While tonight’s ceremony gets all the attention, let’s look back at the intriguing history of America’s favorite giant evergreen…
1933: The tree lighting becomes an official ceremony
The public relations team at Rockefeller Center drew inspiration from the construction workers in 1931 and turned it into a goodwill-building annual ceremony.
1942: The tree(s) get patriotic
Three small trees took the place of one large tree, and each tree was lit up in one of the American flag’s colors. America had entered WWII just weeks before, and national pride was running high. The tree also took on patriotic colors in 2001 after the September 11 attacks.

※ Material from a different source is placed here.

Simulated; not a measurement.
{"formula": "NaMg4Bi3", "space_group": "R-3m", "property": "orbital make-up of the electronic states", "method": {"name": "r²SCAN+rVV10, with Löwdin's projections of the states", "program": "our DFT code", "known_error": "In our tests on 61 crystals, our DFT code and VASP agreed within 0.05 eV on a centre and 1 point on a share nine times in ten, but another choice of orbitals often changes a share by 10 to 60% of itself, and typically moves a centre by 0.1 eV, or by 0.3 for an early metal's d and 0.7 for a metal's p."}, "notes": ["Our DFT code projects the states on free atoms' orbitals, made orthogonal by Löwdin's method, and our own script averages over energy, so counts and shares are approximate.", "A shell's centre is the mean energy of the middle 80% of its filled states, over all its element's atoms, and its marks are the means around their 10% and 90% points. Its count includes its share of the bonds, so a formally empty shell has one too.", "Energies are from the valence-band top, and states are counted down to −17 eV. A shell may have gaps between its marks, so its centre is a mean and needn't be a level. Weight in a distant band can pull a mark far out, and the centre too.", "The shares of the highest filled and the lowest empty state are means over any states that are degenerate with them. Those within 0.3 eV can differ, since a flatter band nearby can outweigh that state.", "These states are calculated without spin–orbit coupling, which would split Bi 6p, and could mix or swap the make-up of the band edges.", "The remaining notes are on the crystal's structure and ground state.", "Without spin–orbit coupling, the gap in r²SCAN+rVV10 of a compound of Pb, Bi or Po can be far wider than the real one, as it is in PbTe and Bi₂Te₃.", "With spin–orbit coupling a gap in r²SCAN+rVV10 is usually too narrow, so it needn't be nearer the real one than the gap without."], "caution": "Some of these results are doubtful; see the notes after them.", "values": {"filled_shells": {"Bi 6s": {"electrons_per_atom": 1.8, "centre_eV": -10.6, "lower_mark_eV": -11.4, "upper_mark_eV": -8.6}, "Bi 6p": {"electrons_per_atom": 4.8, "centre_eV": -2.05, "lower_mark_eV": -4.0, "upper_mark_eV": -0.7}}, "shares_within_0.3_eV_of_the_valence_band_top_percent": {"Bi 6p": 94, "the rest": 5}, "shares_within_0.3_eV_of_the_conduction_band_bottom_percent": {"Bi 6s": 18, "Bi 6p": 16, "the rest": 66}, "shares_of_the_highest_filled_state_percent": {"Bi 6p": 96, "the rest": 4}, "shares_of_the_lowest_empty_state_percent": {"Bi 6s": 25, "Bi 6p": 9, "the rest": 67}}, "structure": {"cell": {"a": 4.786, "c": 35.585}, "sites": [["Na", "3a", 0, 0, 0], ["Mg", "6c", 0, 0, 0.2011], ["Mg", "6c", 0, 0, 0.4081], ["Bi", "3b", 0, 0, 0.5], ["Bi", "6c", 0, 0, 0.2804]], "relaxed_in": "r²SCAN+rVV10", "starting_structure": "a guess, made by putting other elements into another crystal's structure, and relaxing or resizing it with learned potentials"}, "ground_state": {"method": "r²SCAN+rVV10", "program": "our DFT code", "energy_above_hull_meV_per_atom": 0, "magnetic_order": "none"}, "notes_on_the_results": {"notes": ["The rest of the states lies in shells that aren't named, such as most elements' outer s, or in no orbital, as between the atoms. At the conduction-band bottom it is so large that the named shells are a poor description. Most metals' empty p shells aren't projected on, so their neighbours' counts and shares take in part of that weight."]}, "run_times": {"this_property": ["Our DFT code, r²SCAN+rVV10 single point with density of states (8 atoms, 7×7×7 k-mesh, 14×14×14 k-mesh for the density of states): 37 s on 16 vCPUs (Intel Xeon)."]}}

1944: The lighting ceremony goes dark
Wartime blackout regulations kept the tree from being lit up in its usual manner. Rockefeller Center more than made up for it the following year, however, and put more lights than ever on the tree.
1951: TV gets involved
NBC’s The Kate Smith Show televises the tree lighting ceremony for the firs time, starting a new tradition of network sponsorship.
1971: Rockefeller Center goes green
The tree is recycled after it’s run for the first time. Shredded pieces are turned into mulch for upper Manhattan nature trails.
1999: The tradition gets bigger than ever
A 100-foot tree from Killingworth, Connecticut, becomes the largest tree in the history of the lighting ceremony. Much larger and it wouldn’t have been able to make it to its spot–trees 110 feet or larger won’t fit down Manhattan streets.
2004: The tree gets an estimated $1.5 million new garnish
A 550-pound Swarovski star designed by German artist Michael Hammers is placed on top of the tree for the first time. It is 9.5 feet wide, has 25,000 Swarovski crystals, one million facets, 720 LED light bulbs, 44 circuit boards and 3,000 feet of wire. The true cost is unknown, because Rockefeller Center is taking the modest route and not revealing their expenses.
2007: The tree gets even more green (energy-wise at least)
LED lights are put on the tree for the first time. The lights get their power from 300 solar panels on the roof of One Rockefeller Center, and saves enough energy to power a 2,000 square foot single-family home for a month.